Homes Victoria’s latest figures show there were 63,803 applications waiting for public and community housing at the end of September.
The numbers showed an increase of 2,216, or 3.6%, in the quarter, while over six months the number of applications increased by 9.1%, with 5,344 more applications waiting for social housing or needing transfers.
Over the quarter, the priority waitlist grew by 1,235 to 36,039 applications, a 3.5% jump.
Council to Homeless Persons called for urgent investment in public and community housing in response to skyrocketing demand.
“Every day, more and more Victorians are being pushed into homelessness because the private rental market has failed and there isn’t enough social housing to provide a safety net,” Council to Homeless Persons CEO Deborah Di Natale said.
She said the situation is “urgent”.
“We need the Victorian government to commit to building at least 6,000 public and community homes each year for a decade just to meet the current demand.
“Behind each of those applications is a real person or family who is being failed by our system, and needlessly forced to suffer.

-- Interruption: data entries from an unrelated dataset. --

Simulation summary

A thin (0001)-oriented layer of elemental silver (t ≈ 14 Å, outermost Ag atoms replaced with Rh) was studied in GGA-PBE, where its mean NN distance equals 2.858 Å, its geometric thickness (center to center of the outermost atoms) equals 11.71 Å and its shortest interatomic distance between a substituted site and the remainder of the film equals 2.820 Å.

A (101) slab of Sr-122 (I4/mmm, #139) (3.8 Å slab) was studied in GGA-PBE, where its mean NN distance equals 2.529 Å, its geometric slab thickness excluding atomic radii equals 3.432 Å and its minimum interatomic distance equals 2.308 Å.

A (11-20) slab of Cd2PI (P3m1, #156) (6.5 Å slab) was studied in GGA-PBEsol, where its mean NN distance equals 2.557 Å, its geometric slab thickness excluding atomic radii equals 4.841 Å and its minimum interatomic distance equals 2.424 Å.

Within GGA-PBE, the (11-20) surface of w-BN (P63mc) (6.4 Å film) is found to have a mean NN distance of 1.495 Å, a geometric slab thickness excluding atomic radii of 5.027 Å and a minimum interatomic distance of 1.416 Å.

Within PBE+D3(BJ), a 2D sheet of Hf3S4Se2 (C2/m, #12) (layer count 1) is found to have a mean NN distance of 2.562 Å, a geometric thickness (center to center of the outermost atoms) of 3.307 Å, a unit-cell parameter a of 3.651 Å and a unit cell dimension b of 18.93 Å.

A 2D sheet of 1T-vanadium ditelluride (P-3m1, #164) (2 layers thick) was studied in PBE+D3(BJ), where its mean NN distance equals 2.676 Å, its geometric thickness (center to center of the outermost atoms) equals 9.995 Å and its mean interlayer distance equals 6.511 Å.

Within GGA-PBEsol, a (101) slab of dinickel boride (I4/mcm, #140) (8.0 Å slab) is found to have a mean NN distance of 2.036 Å, a geometric slab thickness excluding atomic radii of 6.743 Å and a minimum interatomic distance of 1.992 Å.

A (110) slab of Li2ClF (P4/mmm, #123) (16.5 Å slab) was studied in r²SCAN, where its mean NN distance equals 2.098 Å, its geometric slab thickness excluding atomic radii equals 15.79 Å and its minimum interatomic distance equals 1.788 Å.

That’s especially true of the more than 36,000 priority applications, who include the most vulnerable Victorians in desperate need, such as women with children escaping family violence.

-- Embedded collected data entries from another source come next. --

DFT results

Formula & Space group & System & Theory & Remark & Result & measured \\
\hline
Si$_{4}$GeSSe$_{9}$ & Cm, monoclinic & - & rev-vdW-DF2 & - & calculated band gap 0.00 eV & - \\
C$_{28}$H$_{20}$N$_{2}$O$_{4}$ & C2/c, monoclinic & - & r²SCAN+D3(BJ) & without LO-TO splitting & highest zone-center phonon frequency 3265 cm⁻¹ & - \\
La3AsOS2 & C2/m & - & MS1 & doubtful: it includes the strain energy of another functional's geometry & formation energy -2.36 eV per atom & - \\
ReRb$_{2}$F$_{6}$ & P$\bar{3}$m1, trigonal & on the lattice of K2ReF6 & HSE06 & - & calculated band gap 4.08 eV & - \\
Ga$_{2}$Co$_{2}$Yb & I4/mmm, tetragonal & - & r²SCAN & doubtful: the average over energy may be far from the value at the Fermi level itself, and can even change the other way & density of states within about 0.2 eV of the Fermi level 1.959 states/eV per atom & - \\
AgRu$_{8}$ & I4/mmm, tetragonal & - & PBEsol & - & net magnetic moment 0.32 μB per atom & - \\
Rh$_{2}$SrBa$_{3}$O$_{9}$ & P$\bar{3}$m1, trigonal & at 1.5 GPa & PBEsol+DMFT & - & largest lasting moment of a d shell in the paramagnet 1.152 μB; largest instantaneous moment of a d shell 1.783 μB & - \\
NiRhCo$_{6}$ & Pmm2, orthorhombic & - & MGGAC & - & density of states within about 0.2 eV of the Fermi level 0.781 states/eV per atom; spin polarisation near the Fermi level -59.12 %; largest spin moment on one atom 1.952 μB & - \\
Cu2InSn & Pmc21 & - & LDA & doubtful: it includes the strain energy of another functional's geometry & formation energy 0.07 eV per atom & - \\
C$_{8}$H$_{8}$Fe$_{2}$N$_{8}$O$_{4}$S$_{2}$ & P$\bar{1}$, triclinic & at 0.5 GPa & r²SCAN+D3(BJ) & doubtful & lattice constant b 7.384 Å; lattice constant c 8.560 Å & - \\
Al$_{5}$Ni$_{3}$Pt$_{2}$ & P2/m, monoclinic & +1.2% uniaxial strain along [001] & r²SCAN & - & density of states within about 0.2 eV of the Fermi level 0.339 states/eV per atom; energy relative to the unstrained cell 0.787 meV/atom; uniaxial stress, positive in tension 1.532 GPa & - \\
ScMgSi$_{6}$ & P4/mmm, tetragonal & - & PBEsol & - & volume 15.3 Å³ per atom & - \\
Y4AuZn & P4/mmm & - & PBEsol & - & formation energy -0.38 eV per atom & - \\
MnCu$_{3}$Se$_{2}$S$_{2}$ & Cmm2, orthorhombic & - & HSE06 & - & largest spin moment on one atom 3.232 μB & - \\
FeSi2 & Fm-3m & - & PBEsol & - & density of states within about 0.2 eV of the Fermi level 0.873 states/eV per atom; mean Fermi velocity 4.090 10⁵ m/s & - \\
Al$_{2}$Ag$_{3}$Sr & P6/mmm, hexagonal & +3% uniaxial strain along [0001] & r²SCAN & - & mean transverse strain -0.936 % & - \\
ScLaH$_{2}$ClI$_{3}$ & P3m1, trigonal & - & MACE-MPA-0+D3(BJ) (machine-learned potential) & - & bulk modulus 28 GPa & - \\
C$_{2}$H$_{8}$N$_{4}$O$_{3}$ & P2$_{1}$/c, monoclinic & - & PET-OMat-S+D3(BJ) (machine-learned potential) & - & volume 8.5 Å³ per atom & volume 8.65 Å³/atom (293 K, diffraction) \\
Sn$_{2}$InAg$_{4}$Sb & I4/mmm, tetragonal & - & PBEsol & - & density of states within about 0.2 eV of the Fermi level 0.461 states/eV per atom & - \\
anti-ThCr2Si2-type BiDy$_{2}$O$_{2}$ & - & at 5 GPa & HSE06 & - & largest spin moment on one atom 4.925 μB & - \\
beta-SnSe & - & +3% biaxial strain in the (001) plane, other dimensions held & r²SCAN+rVV10 & - & hole mass (harmonic mean over directions) 0.122 m_e; energy relative to the unstrained cell 10.91 meV/atom; mean in-plane stress, positive in tension 2.007 GPa & unstrained SnSe (orthorhombic, Pnma): hole mass 0.15 m_e (density-of-states) \\
Pb$_{2}$ZnMg$_{3}$S$_{4}$Se$_{2}$ & P1, triclinic & -0.75% biaxial strain in the (001) plane & TPSSh & - & calculated smallest direct gap 2.653 eV & - \\
Ta4W3Ru & C2/m & - & MS-B86bl & doubtful: it includes the strain energy of another functional's geometry & energy relative to the Pmmm order -0.779 meV/atom & - \\
SrPbO3 & R-3c & - & MS-B86bl & - & mean electron effective mass 0.52 electron masses & - \\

“The ever-widening gap between the need for social housing and the amount of homes available is the sharpest tip of Victoria’s housing crisis. We need urgent investment before it becomes a human catastrophe.”

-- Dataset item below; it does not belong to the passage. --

DFT results

At the PBE+D3(BJ) level, inverse perovskite Ba3PbO [Pm-3m] shows a volume of 33.8 Å³/atom. As measured, Ba3PbO (Pm-3m) has a volume of 32.54 Å³/atom (diffraction).
At the MACE-MPA-0+D3(BJ) (machine-learned potential) level, a Pb substitutional on Sb (Pb$_{Sb}$) (3-fold site) in Sb$_{2}$S$_{3}$ (antimony trisulfide) [C2/m] (1 in 12) shows a substitution energy of -0.20 eV.
According to DFT (PBEsol), a neutral Sn interstitial in Ge3Sn [P-4m2] (32-atom cell) (remark: doubtful: a label or description may not fit the structure that was computed) has a density of states within about 0.4 eV of the Fermi level of 0.124 states/eV per atom.
According to DFT (PBEsol), the (010) surface plane of SnGeO$_{4}$ [Cmmm] (13.1 Å film) has an ionization potential of 7.48 eV.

Social housing accounted for around 3% of all households in Victoria in 2023, data from the Australian Institute of Health and Welfare shows, the lowest in the country. Queensland and Western Australia come in at around 4% and NSW at 5%.
In 2020 the Victorian Labor government launched its $5.3 billion Big Housing Build program, which aimed to deliver 10,000 social homes. That has since been expanded to a $6.3 billion program aiming to deliver 12,000 social and affordable homes.
The Allan government yesterday touted construction being completed on a social housing development in Wangaratta close to public transport, shops, and parks.
The $18.3 million project at Templeton St Wangaratta was built in partnership with Uniting Vic. Tas, where 44 homes will replace 16 existing homes which were ageing and no longer fit for purpose.
The Allan government tipped in $13.5 million to the project.
At the beginning of summer, residents started moving into nearly 100 new social homes in Melbourne’s south-eastern suburb of Mount Waverley aimed at supporting women aged 55 and over.
More than 10,000 homes are underway or complete across the state as part of the Big Housing Build, and nearly 5,000 households are have moved the new homes. An auditor-general’s report handed down in June found that 80% of Big Housing Build homes would be completed by the end of 2026, and two years later.